It is no question of doctrine. There is a greater difference between the Presbyterian and Episcopalian creeds than between the latter and the Catholic. But in tracing sectarian animosities back to their source, you may always expect to crash up against vested interests. For instance, the great fact of the English Reformation was the confiscation of Church property. Afterward, a Protestant England submitted peaceably to the Inquisition; but when Mary proposed restitution of the abbey tenures—whoop! to your tents, O Israel! The noble army of prospective martyrs couldn’t conform to that heresy; and the stubborn Tudor had to back down. Again, Wesleyanism tapped the offertory of Episcopalianism, and thus earned the undying hatred of that Church—though in point of doctrine, the two are practically identical. But the prejudice of the Irish Protestant against the Irish Catholic has the basest origin of all.
The English and Scotch colonists drafted into Ulster by Elizabeth, James I, Cromwell, and William III, always evinced a tendency to become Irish in the second generation. The reason is plain. Devil-worship—the cult of fear—was the territorial religion of Ireland; and, in this bitter fellowship, native Catholic and acclimatised Protestant sank their small sectarian differences. The almighty and eternal Landlord, of course, was the Power who had to be placated by tribute and incense, approached on all fours, and glorified in the highest.

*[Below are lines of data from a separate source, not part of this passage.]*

Relaxed surfaces of LaPt2Sn (P63/mmc)

Miller indices refer to the conventional cell with roughly a = 4.6 Å, c = 9.4 Å. A slab's termination, or an adsorbate's site, needn't be the most stable one. Unless it was free, the lattice is the bulk crystal's, which may come from another functional.

A (10-12) slab with C added as an adsorbate (1 C, 12 La, 24 Pt and 12 Sn atoms), relaxed in RPBE with the first 30 atoms held:
49
Lattice="9.3623 0 0 0 12.6288 0 0 0 24.996" pbc="T T F"
Pt 2.341 3.553 7.112
Pt 7.022 3.553 7.112
La 0 10.776 7.701
La 4.681 10.776 7.701
Sn 2.341 0.96 7.835
Sn 7.022 0.96 7.835
Sn 0 7.305 8.071
Sn 4.681 7.305 8.071
Pt 2.341 8.787 8.056
Pt 7.022 8.787 8.056
Pt 2.341 5.966 8.647
Pt 7.022 5.966 8.647
La 0 3.639 8.693
La 4.681 3.639 8.693
Pt 0 0.555 9.341
Pt 4.681 0.555 9.341
Pt 2.341 11.199 9.616
Pt 7.022 11.199 9.616
Pt 0 6.181 10.616
Pt 4.681 6.181 10.616
La 2.341 8.349 10.933
La 7.022 8.349 10.933
Sn 2.341 4.821 11.248
Sn 7.022 4.821 11.248
Sn 0 11.135 11.248
Sn 4.681 11.135 11.248
La 2.341 1.292 11.563
La 7.022 1.292 11.563
Pt 0 3.46 11.879
Pt 4.681 3.46 11.879
Pt 2.341 11.137 12.703
Pt 7.022 11.025 12.904
Pt 0.015 9.116 13.201
Pt 4.666 9.116 13.201
Pt 7.022 3.715 13.837
Pt 2.341 3.765 13.801
La 0.022 6.023 13.798
La 4.659 6.023 13.798
Pt 7.022 0.868 14.437
Sn 4.71 2.407 14.482
Sn 9.333 2.407 14.482
C 2.341 11.911 14.545
Sn 2.341 8.666 14.714
Sn 7.022 8.71 14.739
Pt 2.34 1.179 14.866
La 4.791 11.429 14.978
La 9.252 11.429 14.977
Pt 2.341 6.092 15.441
Pt 7.022 6.113 15.362

A (10-12) slab with C added as an adsorbate (1 C, 12 La, 24 Pt and 12 Sn atoms), relaxed in RPBE with the first 30 atoms held:
49
Lattice="9.3623 0 0 0 12.6288 0 0 0 24.996" pbc="T T F"
Pt 2.341 3.553 7.112
Pt 7.022 3.553 7.112
La 0 10.776 7.701
La 4.681 10.776 7.701
Sn 2.341 0.96 7.835
Sn 7.022 0.96 7.835
Sn 0 7.305 8.071
Sn 4.681 7.305 8.071
Pt 2.341 8.787 8.056
Pt 7.022 8.787 8.056
Pt 2.341 5.966 8.647
Pt 7.022 5.966 8.647
La 0 3.639 8.693
La 4.681 3.639 8.693
Pt 0 0.555 9.341
Pt 4.681 0.555 9.341
Pt 2.341 11.199 9.616
Pt 7.022 11.199 9.616
Pt 0 6.181 10.616
Pt 4.681 6.181 10.616
La 2.341 8.349 10.933
La 7.022 8.349 10.933
Sn 2.341 4.821 11.248
Sn 7.022 4.821 11.248
Sn 0 11.135 11.248
Sn 4.681 11.135 11.248
La 2.341 1.292 11.563
La 7.022 1.292 11.563
Pt 0 3.46 11.879
Pt 4.681 3.46 11.879
Pt 2.34 10.994 12.831
Pt 7.022 11.045 12.768
Pt 0.055 8.982 13.098
Pt 4.626 8.982 13.098
Pt 2.341 3.646 13.788
La 4.783 5.871 13.957
La 9.26 5.871 13.957
Sn 0.029 2.215 14.325
Sn 4.652 2.213 14.324
Pt 7.022 0.697 14.428
Pt 2.34 0.788 14.406
Sn 7.022 8.855 14.457
Sn 2.341 8.588 14.645
La 0.039 11.407 14.771
La 4.642 11.407 14.771
Pt 7.021 3.39 14.985
Pt 2.341 6.008 15.36
C 7.023 4.977 15.879
Pt 7.021 6.806 16.094

A (10-12) slab (12 La, 24 Pt and 12 Sn atoms), relaxed in RPBE with the first 30 atoms held:
48
Lattice="9.3623 0 0 0 12.6288 0 0 0 24.996" pbc="T T F"
Pt 2.341 3.553 7.112
Pt 7.022 3.553 7.112
La 0 10.776 7.701
La 4.681 10.776 7.701
Sn 2.341 0.96 7.835
Sn 7.022 0.96 7.835
Sn 0 7.305 8.071
Sn 4.681 7.305 8.071
Pt 2.341 8.787 8.056
Pt 7.022 8.787 8.056
Pt 2.341 5.966 8.647
Pt 7.022 5.966 8.647
La 0 3.639 8.693
La 4.681 3.639 8.693
Pt 0 0.555 9.341
Pt 4.681 0.555 9.341
Pt 2.341 11.199 9.616
Pt 7.022 11.199 9.616
Pt 0 6.181 10.616
Pt 4.681 6.181 10.616
La 2.341 8.349 10.933
La 7.022 8.349 10.933
Sn 2.341 4.821 11.248
Sn 7.022 4.821 11.248
Sn 0 11.135 11.248
Sn 4.681 11.135 11.248
La 2.341 1.292 11.563
La 7.022 1.292 11.563
Pt 0 3.46 11.879
Pt 4.681 3.46 11.879
Pt 2.341 11.058 12.874
Pt 7.022 11.059 12.874
Pt 0 9.083 13.155
Pt 4.681 9.083 13.155
Pt 2.341 3.668 13.833
Pt 7.022 3.669 13.835
La 0 5.992 13.802
La 4.681 5.991 13.803
Pt 2.341 0.844 14.439
Pt 7.022 0.844 14.439
Sn 0 2.326 14.421
Sn 4.681 2.326 14.421
Sn 2.341 8.667 14.662
Sn 7.022 8.667 14.662
La 0 11.488 14.796
La 4.681 11.488 14.796
Pt 2.34 6.074 15.384
Pt 7.022 6.075 15.387

A (10-12) slab with CH3 added as an adsorbate (1 C, 3 H, 12 La, 24 Pt and 12 Sn atoms), relaxed in RPBE with the first 30 atoms held:
52
Lattice="9.3623 0 0 0 12.6288 0 0 0 24.996" pbc="T T F"
Pt 2.341 3.553 7.112
Pt 7.022 3.553 7.112
La 0 10.776 7.701
La 4.681 10.776 7.701
Sn 2.341 0.96 7.835
Sn 7.022 0.96 7.835
Sn 0 7.305 8.071
Sn 4.681 7.305 8.071
Pt 2.341 8.787 8.056
Pt 7.022 8.787 8.056
Pt 2.341 5.966 8.647
Pt 7.022 5.966 8.647
La 0 3.639 8.693
La 4.681 3.639 8.693
Pt 0 0.555 9.341
Pt 4.681 0.555 9.341
Pt 2.341 11.199 9.616
Pt 7.022 11.199 9.616
Pt 0 6.181 10.616
Pt 4.681 6.181 10.616
La 2.341 8.349 10.933
La 7.022 8.349 10.933
Sn 2.341 4.821 11.248
Sn 7.022 4.821 11.248
Sn 0 11.135 11.248
Sn 4.681 11.135 11.248
La 2.341 1.292 11.563
La 7.022 1.292 11.563
Pt 0 3.46 11.879
Pt 4.681 3.46 11.879
Pt 2.341 11.103 12.828
Pt 7.021 11.049 12.868
Pt 4.683 9.069 13.154
Pt 9.359 9.07 13.154
Pt 7.022 3.671 13.839
La 4.71 5.985 13.818
La 9.334 5.988 13.817
Pt 2.342 3.75 13.867
Pt 7.022 0.837 14.433
Pt 2.341 0.873 14.421
Sn 0.002 2.331 14.412
Sn 4.68 2.331 14.413
Sn 2.339 8.675 14.631
Sn 7.021 8.676 14.686
La 0.004 11.481 14.775
La 4.677 11.481 14.776
Pt 7.02 6.083 15.425
Pt 2.342 5.977 15.491
C 2.332 6.785 17.411
H 1.416 7.357 17.622
H 3.209 7.417 17.617
H 2.364 5.895 18.064

A (10-12) slab with CH3 added as an adsorbate (1 C, 3 H, 12 La, 24 Pt and 12 Sn atoms), relaxed in RPBE with the first 30 atoms held:
52
Lattice="9.3623 0 0 0 12.6288 0 0 0 24.996" pbc="T T F"
Pt 2.341 3.553 7.112
Pt 7.022 3.553 7.112
La 0 10.776 7.701
La 4.681 10.776 7.701
Sn 2.341 0.96 7.835
Sn 7.022 0.96 7.835
Sn 0 7.305 8.071
Sn 4.681 7.305 8.071
Pt 2.341 8.787 8.056
Pt 7.022 8.787 8.056
Pt 2.341 5.966 8.647
Pt 7.022 5.966 8.647
La 0 3.639 8.693
La 4.681 3.639 8.693
Pt 0 0.555 9.341
Pt 4.681 0.555 9.341
Pt 2.341 11.199 9.616
Pt 7.022 11.199 9.616
Pt 0 6.181 10.616
Pt 4.681 6.181 10.616
La 2.341 8.349 10.933
La 7.022 8.349 10.933
Sn 2.341 4.821 11.248
Sn 7.022 4.821 11.248
Sn 0 11.135 11.248
Sn 4.681 11.135 11.248
La 2.341 1.292 11.563
La 7.022 1.292 11.563
Pt 0 3.46 11.879
Pt 4.681 3.46 11.879
Pt 7.018 11.041 12.849
Pt 2.341 11.039 12.85
Pt 4.679 9.1 13.214
Pt 9.353 9.104 13.208
Pt 2.342 3.62 13.799
Pt 7.021 3.669 13.847
La 4.69 5.976 13.806
La 9.347 5.973 13.805
Pt 2.342 0.821 14.442
Pt 7.025 0.837 14.434
Sn 4.688 2.324 14.429
Sn 9.359 2.326 14.427
Sn 2.327 8.593 14.61
Sn 7.018 8.667 14.683
La 4.691 11.513 14.794
La 9.346 11.51 14.801
Pt 2.336 6.003 15.364
Pt 7.018 6.074 15.408
C 2.285 9.696 16.629
H 2.316 10.803 16.597
H 3.136 9.344 17.23
H 1.372 9.385 17.159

We don’t know much of the nonpolitical history of Ireland during the 18th century, and indeed there is not much to be known. An Irish Parliament, consisting solely of landlords and their nominees, legislated as men do when the personal equation is allowed to pass unchecked. Meanwhile the agent collected such rents as he could get, with an occasional charge of slugs thrown in gratis: and the finest peasantry in the world slaved, starved, lied, stole, attended the means of grace, got drunk as often as possible, married and gave in marriage, harnessed itself to the landlord’s carriage whenever that three-bottle divinity deigned an avatar, and hoarded up its pennies for the annual confiscation. Broadly speaking, it rendered unto Caesar the things that were Caesar’s, and unto God the things that were God’s—social-economic conditions being so arranged that Caesar’s title covered everything except an insignificant byproduct of atrophied souls.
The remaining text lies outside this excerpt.